2008 Toyota Hilux Review

Mike Solowiow
by Mike Solowiow

After hearing all the stories, legends, and Top Gear specials on the fabled Toyota Hilux, I couldn’t wait to get my hands on one. While I was in Afghanistan, I heard that a Hilux dragged itself and four American soldiers over forty miles to safety while only able to drive its front wheels when its rear drive shaft was blown off. Another ran for over 100 miles with no oil and a leaking head gasket after being shot by an AK-47 in the mountainous highlands. Talk about a letdown. Driving the Hilux sucks.

On initial inspection, the Hilux looks like the related and beloved Tacoma, only more basic. We’re talking steel wheels, no fender flares, and a really, really garish swath of red and beige graphics down the side proclaiming you’re driving a Hilux, it has four-wheel drive and our graphic artist still listens to REO Speedwagon. The Hilux’s front fascia demonstrates the classic Japanese caught-in-a-explosion surprise look, with the rest of the four-door bodied version showing classic proportions, complete with rustic latch-closed tailgate. Boring, yet functional.

You don’t buy a Hilux for how it looks. You buy a Hilux for how it operates. After searching around the floorboards for my dropped Motorola radio, I got a good feel for the Hilux’s brick shit house construction quality. The fit and finish of the dashboard, all the way down to the transmission tunnel, would make a Lexus owner, uh, happy. The panels fit perfectly– to the point where I began to second-guess whether certain portions were molded-in rather than screwed together. Don’t let the pleasing textures fool you; that durability arrives from some of the worst plastics to ever melt out of the Land of the Rising Sun. Everything in the Hilux derives from gray polymers that will only bio-degrade when our sun goes super nova.

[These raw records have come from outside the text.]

orthorhombic N<sub>8</sub>Si<sub>5</sub>Sr<sub>2</sub> (Pnma); r2SCAN+rVV10; bulk modulus B 166 GPa
NaLiGd2Mg2Si2O8F4 (I41/acd); r2SCAN; bulk modulus B 119 GPa
monoclinic Br<sub>6</sub>Na<sub>3</sub>Y (P2<sub>1</sub>/c); r2SCAN; bulk modulus B 19 GPa
hexagonal In<sub>3</sub>LaO<sub>9</sub>Y<sub>2</sub> (P6<sub>3</sub>cm); r2SCAN; bulk modulus B 151 GPa
Ir2ZnAl2 (P-3m1); r2SCAN; bulk modulus B 181 GPa
orthorhombic ordered Sr<sub>0.5</sub>Ca<sub>0.5</sub>HfO<sub>3</sub> (Pmn2<sub>1</sub>); r2SCAN+rVV10; bulk modulus B 171 GPa
monoclinic Ni<sub>7</sub>Ti<sub>2</sub> (C2/m); r2SCAN; bulk modulus B 211 GPa
Ta3Ni4Pt2 (Immm); r2SCAN; bulk modulus B 245 GPa
trigonal IrNaSSe (P3m1); r2SCAN+rVV10; bulk modulus B 75 GPa
monoclinic Tb<sub>4</sub>Te<sub>15</sub>Y<sub>6</sub> (C2/m); r2SCAN+D4; bulk modulus B 27 GPa
CdBeS2 (Pna21); r2SCAN+rVV10; bulk modulus B 79 GPa
rhombohedral ClNbS<sub>3</sub>Se<sub>2</sub>W<sub>2</sub> (R3m); r2SCAN+rVV10; bulk modulus B 55 GPa
hexagonal O<sub>3</sub>SbTl (P6<sub>3</sub>22); r2SCAN+rVV10; bulk modulus B 44 GPa
trigonal Cu<sub>3</sub>S<sub>2</sub>Tl (P-3m1); r2SCAN+rVV10; bulk modulus B 26 GPa
NaBaTeF (P4/nmm); r2SCAN; bulk modulus B 35 GPa
orthorhombic O<sub>2</sub>Pd (Pnnm); r2SCAN+rVV10; bulk modulus B 122 GPa
NaTeO3 (P21/c); r2SCAN+rVV10; bulk modulus B 125 GPa
hexagonal KPSn (P6<sub>3</sub>mc); r2SCAN; bulk modulus B 31 GPa
orthorhombic SrB<sub>5</sub>C<sub>2</sub>N<sub>2</sub>H<sub>3</sub> (Cmc2<sub>1</sub>); r2SCAN; bulk modulus B 109 GPa
TaO2F (P4/mbm); r2SCAN; bulk modulus B 126 GPa; vs measured: TaO2F (Pm-3m): bulk modulus 36 GPa
monoclinic Ce<sub>2</sub>O<sub>6</sub>Zr (C2/c); r2SCAN; bulk modulus B 155 GPa
trigonal CNbV (P3m1); r2SCAN; bulk modulus B 228 GPa
tetragonal B<sub>2</sub>LuRh<sub>2</sub> (I4/mmm); r2SCAN; bulk modulus B 153 GPa
α-GeSe; r2SCAN+rVV10; bulk modulus B 29 GPa; vs measured: bulk modulus 37.9 GPa
orthorhombic O<sub>5</sub>Y<sub>2</sub>Zr (Pnma); r2SCAN; bulk modulus B 154 GPa
monoclinic ordered BeGe<sub>0.5</sub>Si<sub>0.5</sub>N<sub>2</sub> (Pc); r2SCAN; bulk modulus B 222 GPa
orthorhombic Gd<sub>2</sub>O<sub>7</sub>Pd<sub>2</sub> (Imma); r2SCAN; bulk modulus B 192 GPa
monoclinic O<sub>11</sub>P<sub>2</sub>W<sub>2</sub> (P2<sub>1</sub>/c); r2SCAN+U; bulk modulus B 83 GPa
monoclinic CuGeO<sub>3</sub> (P2<sub>1</sub>/c); r2SCAN+U; bulk modulus B 181 GPa; vs measured: CuGeO3 (Pmma): bulk modulus 40 GPa
tetragonal GeScSr (I4/mmm); r2SCAN; bulk modulus B 45 GPa
triclinic Cu<sub>3</sub>O<sub>8</sub>Ta<sub>2</sub> (P-1); r2SCAN; bulk modulus B 126 GPa
triclinic Cl<sub>38</sub>FHK<sub>8</sub>PbSn<sub>7</sub>Sr<sub>8</sub> (P1); r2SCAN; bulk modulus B 24 GPa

The rest of the Hilux’s interior setup comes straight from the Yaris. It’s functional enough for children yet to graduate from beginner’s Lego, complete with giant rotary HVAC knobs, a CD/cassette radio, and a digital clock from Tron. Manual windows, locks, mirrors, seats, and well, everything else remind you of the Hilux’s higher calling: work. Power packages are available, replete with machismo elevating fender flares.

Rounding the roundabout in an “unnamed” Middle Eastern nation, I couldn’t bring myself to admit that I really didn’t like the blazing white four-door truck. I’ve heard the stories, seent he Top Gear episode, talked Toyota with the Mullahs. Yet the pickup truck’s killer rep (machine gun mount and all) does not alleviate the simple fact: the Hilux really makes for an thoroughly unpleasant drive.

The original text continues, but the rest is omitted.